Ukip has won its first by-election: Douglas Carswell is the party’s first elected MP. In a stunning night for the party, it also ran Labour mighty close in Heywood and Middleton—coming in just 617 votes behind.
Nigel Farage’s party has, for the first time, the credibility of having an elected MP. It will have someone at Westminster who can ask David Cameron questions at PMQs, put down amendments to government legislation and speak in Commons debates. This bridgehead in the Commons will help Ukip garner the publicity it needs to keep its bandwagon rolling.
Carswell’s victory in Clacton by the thumping margin of more than 12 thousand votes is a personal triumph for him. Following his defection from the Tories to Ukip, he honourably gave his constituents a chance to pass their verdict on his decision—and they have resoundingly returned him to parliament.
The winner of the Clacton by-election is one of the most intellectually interesting of modern politicians. He will leave his mark on what remains of this parliament and on his new party. His acceptance speech in the early hours of this morning was typically thoughtful, and showed that he wants to modernise Ukip. He urged his new party to temper its passion with compassion and warned that it must be a party for first and second generation Britons too. He also argued that the era of cartel power was coming to an end in everything from banking to politics.

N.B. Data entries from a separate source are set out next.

C 25.551 4.821 3.121
C 30.823 4.82 3.091
Si 11.322 5.299 3.127
Si 16.708 5.355 3.132
Si 22.033 5.376 3.124
Si 27.304 5.461 3.098
C 11.311 7.224 3.106
C 16.669 7.255 3.112
C 21.996 7.262 3.11
C 27.296 7.321 3.105
Si 9.531 7.868 3.091
Si 14.883 7.878 3.108
Si 20.22 7.881 3.108
Si 25.52 7.904 3.106
C 9.536 9.791 3.08
C 14.879 9.779 3.09
C 20.206 9.766 3.093
C 25.509 9.766 3.101
Si 13.101 10.426 3.083
Si 18.436 10.404 3.089
Si 23.736 10.38 3.094
C 13.119 12.343 3.066
C 18.454 12.301 3.071
C 23.736 12.254 3.077
Si 20.232 12.917 3.068
Si 14.914 12.952 3.067
C 15.637 -5.376 3.155
Si 12.134 -4.821 3.157
Si 17.383 -4.728 3.155
C 12.079 -2.935 3.203
C 17.267 -2.836 3.173
C 22.605 -2.803 3.166
Si 10.317 -2.41 3.23
Si 15.473 -2.219 3.188
Si 20.782 -2.19 3.166
Si 26.221 -2.072 3.165
C 15.247 -0.333 3.214
C 20.571 -0.306 3.174
C 25.874 -0.218 3.246
Si 18.764 0.322 3.179
Si 24.067 0.362 3.196
C 13.243 2.172 3.19
C 18.603 2.215 3.161
C 23.873 2.253 3.151
Si 15.017 2.82 3.171
Si 20.357 2.849 3.151
Si 13.423 0.279 3.266
C 9.895 -0.576 3.527
C 8.309 -0.561 4.178
Si 4.766 0.291 4.45
C 4.436 -2.878 4.529
Si 7.888 -2.394 4.518
Si 2.714 -2.215 4.537
C 2.94 -0.319 4.503
C 29.673 -0.2 4.471
C 4.946 2.183 4.513
Si 6.784 2.767 4.517
Si 18.256 -17.329 4.603
C 23.664 -15.472 4.612
C 18.336 -15.438 4.617
Si 14.838 -14.775 4.621
Si 20.118 -14.81 4.617
C 14.859 -12.893 4.635
C 20.154 -12.912 4.635
Si 13.092 -12.274 4.636
Si 18.385 -12.281 4.638
Si 23.715 -12.295 4.643
C 13.086 -10.408 4.648
Si 11.31 -9.811 4.644
Si 7.764 -7.356 4.614
C 7.777 -5.499 4.598
C 31.004 -2.759 4.633
Si 34.672 -2.182 4.628
Si 29.215 -2.05 4.606
C 34.897 -0.288 4.616
Si 36.698 0.336 4.607
Si 31.441 0.387 4.572
C 31.602 2.277 4.611
Si 33.374 2.887 4.617
Si 28.174 3.01 4.615
C 6.825 4.676 4.571
C 28.186 4.86 4.628
Si 8.63 5.288 4.636
Si 29.953 5.449 4.632
C 8.638 7.221 4.63
C 19.338 7.257 4.65
C 24.642 7.295 4.647
C 29.956 7.318 4.645
Si 12.205 7.869 4.643
Si 17.558 7.881 4.648
Si 22.869 7.889 4.646
Si 28.18 7.916 4.645
C 12.206 9.784 4.626
C 17.548 9.773 4.631
C 22.854 9.762 4.635
Si 10.428 10.44 4.62
Si 15.773 10.412 4.627
Si 21.087 10.394 4.629
Si 26.395 10.373 4.64
C 15.794 12.315 4.61
C 21.096 12.281 4.611
Si 17.58 12.933 4.607
Si 22.869 12.883 4.611
Si 12.238 12.979 4.609
C 17.64 14.826 4.589
C 22.906 14.76 4.59
Si 14.098 15.489 4.591
Si 19.433 15.451 4.582
C 19.555 17.348 4.554
Si 17.813 17.997 4.562
C 18.026 19.893 4.551
C 25.49 -12.946 4.652
C 18.387 -10.393 4.652
C 23.724 -10.39 4.656
Si 16.611 -9.764 4.654
Si 21.94 -9.755 4.656
Si 27.289 -9.748 4.666
C 11.298 -7.949 4.653
C 16.582 -7.875 4.67
C 21.922 -7.852 4.67
C 27.292 -7.82 4.67
Si 13.049 -7.3 4.668
Si 18.345 -7.243 4.673
Si 23.701 -7.211 4.672
Si 29.076 -7.171 4.666
C 13.013 -5.426 4.692
C 18.285 -5.356 4.69
C 23.656 -5.313 4.683
C 29.089 -5.236 4.657
Si 9.539 -4.921 4.677
Si 14.746 -4.753 4.698
Si 20.042 -4.715 4.689
Si 30.922 -4.658 4.652
Si 25.437 -4.646 4.683
C 9.555 -3.09 4.74
C 14.645 -2.86 4.726
C 19.919 -2.823 4.702
C 25.343 -2.747 4.699
Si 18.114 -2.202 4.71
Si 23.477 -2.16 4.701
C 17.909 -0.316 4.719
C 23.216 -0.282 4.723
Si 16.099 0.31 4.742
Si 21.414 0.336 4.711
C 10.511 2.085 4.722
C 15.935 2.203 4.713
C 21.247 2.227 4.692
C 26.437 2.381 4.685
Si 12.303 2.771 4.717
Si 17.698 2.838 4.698
Si 22.987 2.871 4.685
C 12.237 4.675 4.675
C 17.613 4.727 4.674
C 22.922 4.756 4.666
Si 14.02 5.334 4.672
Si 19.379 5.364 4.667
Si 24.665 5.425 4.655
C 13.992 7.243 4.65
Si 12.863 -2.261 4.751
C 12.573 -0.378 4.832
Si 26.644 0.53 4.858
Si 10.704 0.185 4.965
Si 7.495 0.205 5.826
Si 28.832 0.532 5.95
C 5.624 -0.362 5.958
C 7.69 2.104 6.046
C 19.117 -17.966 6.137
Si 20.914 -17.344 6.131
Si 6.932 -4.857 6.122
C 7.01 -2.983 6.071
Si 5.333 -2.256 6.055
C 32.239 -0.257 6.136
Si 2.082 0.321 6.051
Si 34.041 0.355 6.146
C 2.252 2.213 6.07
C 29.014 2.383 6.143
Si 4.065 2.826 6.06
Si 5.935 5.332 6.112
C 18.453 12.301 6.15
Si 14.916 12.949 6.148
Si 20.231 12.917 6.147
C 14.972 14.846 6.134
C 20.286 14.806 6.126
Si 22.068 15.419 6.12
Si 16.776 15.468 6.127
C 16.897 17.365 6.107
C 15.695 -15.42 6.158
C 20.992 -15.45 6.151
Si 17.47 -14.797 6.159
Si 22.784 -14.826 6.154
C 17.502 -12.905 6.175
C 22.818 -12.922 6.177
Si 15.738 -12.274 6.176
Si 21.045 -12.285 6.176
Si 26.39 -12.314 6.198
C 10.427 -10.423 6.18
C 15.735 -10.396 6.19
C 21.05 -10.391 6.191
C 26.397 -10.397 6.202
Si 13.96 -9.78 6.19
Si 19.271 -9.758 6.193
Si 24.617 -9.749 6.198
C 8.645 -7.958 6.159
C 13.936 -7.902 6.205
C 19.244 -7.863 6.208
C 24.609 -7.833 6.208
C 29.969 -7.825 6.205
Si 10.416 -7.361 6.191
Si 15.691 -7.259 6.212
Si 21.015 -7.232 6.21
Si 26.393 -7.181 6.209
C 10.408 -5.512 6.214
C 15.637 -5.376 6.232
C 20.956 -5.342 6.224
C 26.374 -5.262 6.214
C 31.806 -5.311 6.196
Si 12.134 -4.821 6.235
Si 17.384 -4.727 6.233
Si 22.723 -4.697 6.223
Si 28.169 -4.578 6.19
C 22.599 -2.805 6.232
C 33.731 -2.805 6.171
C 28.159 -2.603 6.163
Si 20.776 -2.189 6.238
Si 26.203 -2.081 6.241
Si 31.961 -2.144 6.168
C 20.556 -0.305 6.244
C 18.6 2.215 6.238
C 34.216 2.244 6.155
C 23.86 2.256 6.229
Si 9.547 2.693 6.214
Si 15.017 2.82 6.248
Si 20.353 2.85 6.229
Si 30.773 2.942 6.151
Si 25.563 2.97 6.213
C 9.531 4.628 6.192
C 14.935 4.712 6.216
C 20.274 4.736 6.209
C 25.545 4.829 6.195
C 30.817 4.815 6.167
Si 11.322 5.299 6.205
Si 16.709 5.355 6.209
Si 22.031 5.377 6.203
Si 27.303 5.456 6.173
C 11.312 7.224 6.184
C 16.67 7.254 6.189
C 21.995 7.264 6.188
C 27.296 7.318 6.182
Si 9.531 7.867 6.169
Si 14.884 7.877 6.186
Si 20.219 7.881 6.186
Si 25.52 7.903 6.186
C 9.535 9.789 6.158
C 14.88 9.777 6.169
C 20.205 9.766 6.171
C 25.509 9.765 6.18
Si 13.103 10.422 6.164
Si 18.435 10.405 6.167
Si 23.736 10.38 6.172
C 13.123 12.334 6.152
C 23.736 12.254 6.155
C 12.08 -2.935 6.28
C 17.268 -2.835 6.25
Si 10.317 -2.41 6.308
Si 15.474 -2.218 6.266
C 15.249 -0.333 6.292
C 25.809 -0.228 6.343
Si 13.424 0.279 6.343
Si 18.757 0.322 6.253
Si 24.021 0.363 6.277
C 13.243 2.172 6.268
C 9.896 -0.576 6.605
C 8.31 -0.561 7.256
Si 4.766 0.292 7.526
C 4.437 -2.878 7.606
Si 7.889 -2.394 7.596
Si 2.715 -2.214 7.614
C 2.939 -0.319 7.578
C 29.603 -0.212 7.578
C 4.946 2.183 7.589
Si 6.784 2.767 7.594
C 6.825 4.676 7.649
C 19.553 17.349 7.634
Si 17.809 17.997 7.642
C 18.016 19.893 7.625
Si 18.266 -17.324 7.678
C 23.664 -15.471 7.689
C 18.341 -15.433 7.694
Si 14.839 -14.771 7.699
Si 20.122 -14.808 7.693
C 14.858 -12.891 7.713
C 20.156 -12.91 7.712
C 25.49 -12.946 7.73
Si 13.091 -12.275 7.714
Si 18.389 -12.276 7.714
Si 23.715 -12.296 7.72
C 13.086 -10.409 7.726
C 18.388 -10.39 7.729
C 23.722 -10.391 7.733
Si 11.31 -9.812 7.722
Si 16.612 -9.763 7.731
Si 21.939 -9.756 7.734
Si 27.288 -9.748 7.744
C 11.298 -7.949 7.731
C 16.583 -7.874 7.747
C 21.919 -7.854 7.747
C 27.289 -7.822 7.747
Si 7.764 -7.356 7.691
Si 13.049 -7.3 7.745
Si 23.695 -7.216 7.749
Si 29.073 -7.172 7.74
C 7.777 -5.499 7.675
C 29.082 -5.243 7.729
Si 30.912 -4.649 7.731
C 30.982 -2.748 7.714
Si 34.656 -2.178 7.709
Si 29.181 -2.07 7.686
C 34.883 -0.284 7.686
Si 36.693 0.338 7.68
Si 31.394 0.398 7.66
C 31.594 2.279 7.687
C 26.413 2.4 7.75
Si 33.371 2.888 7.693
Si 28.165 3.006 7.692
C 22.92 4.756 7.745
C 28.183 4.856 7.707
Si 8.63 5.288 7.713
Si 14.021 5.334 7.75
Si 19.378 5.364 7.746
Si 24.666 5.417 7.74
Si 29.951 5.446 7.709
C 8.638 7.221 7.707
C 13.992 7.243 7.728
C 19.338 7.257 7.728
C 24.644 7.289 7.728
C 29.955 7.315 7.722
Si 12.205 7.869 7.722
Si 17.557 7.881 7.726
Si 22.869 7.887 7.726
Si 28.179 7.912 7.723
C 12.205 9.784 7.706
C 17.547 9.773 7.709
C 22.855 9.76 7.713
Si 10.428 10.44 7.696
Si 15.773 10.413 7.706
Si 21.087 10.393 7.707
Si 26.395 10.373 7.718
C 15.794 12.316 7.692
C 21.097 12.281 7.689
Si 17.58 12.934 7.687
Si 22.869 12.882 7.689
Si 12.236 12.981 7.689
C 17.639 14.828 7.67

In terms of the Tory Ukip fight, the battleground now moves to Rochester and Strood. If the Tories can defeat the other defector, Mark Reckless, then they will feel that they can slow Ukip’s momentum. But Ukip will use Carswell’s victory to say that, pace the Tories’ claims, if you vote Ukip, you get Ukip. If Reckless becomes Ukip’s second elected MP, then the Tories really will be thrown into a panic because Rochester and Strood is far less favourable territory for Ukip than Clacton and Reckless doesn’t have the personal following that Carswell has.
Ukip’s result in Heywood and Middleton, coming within 617 votes of Labour, was almost as remarkable as its triumph in Clacton. Ukip’s 39% vote share was, until the Clacton result came in, the party’s best ever by-election performance and a demonstration that it has the potential to cause Labour real trouble in its northern heartlands. I suspect that Labour MPs will be far more worried today about Ukip than they were just a few months ago.
What’s for certain this morning is that Ukip has arrived at Westminster—and in some style. It now can’t be dismissed as just a European Elections protest vote.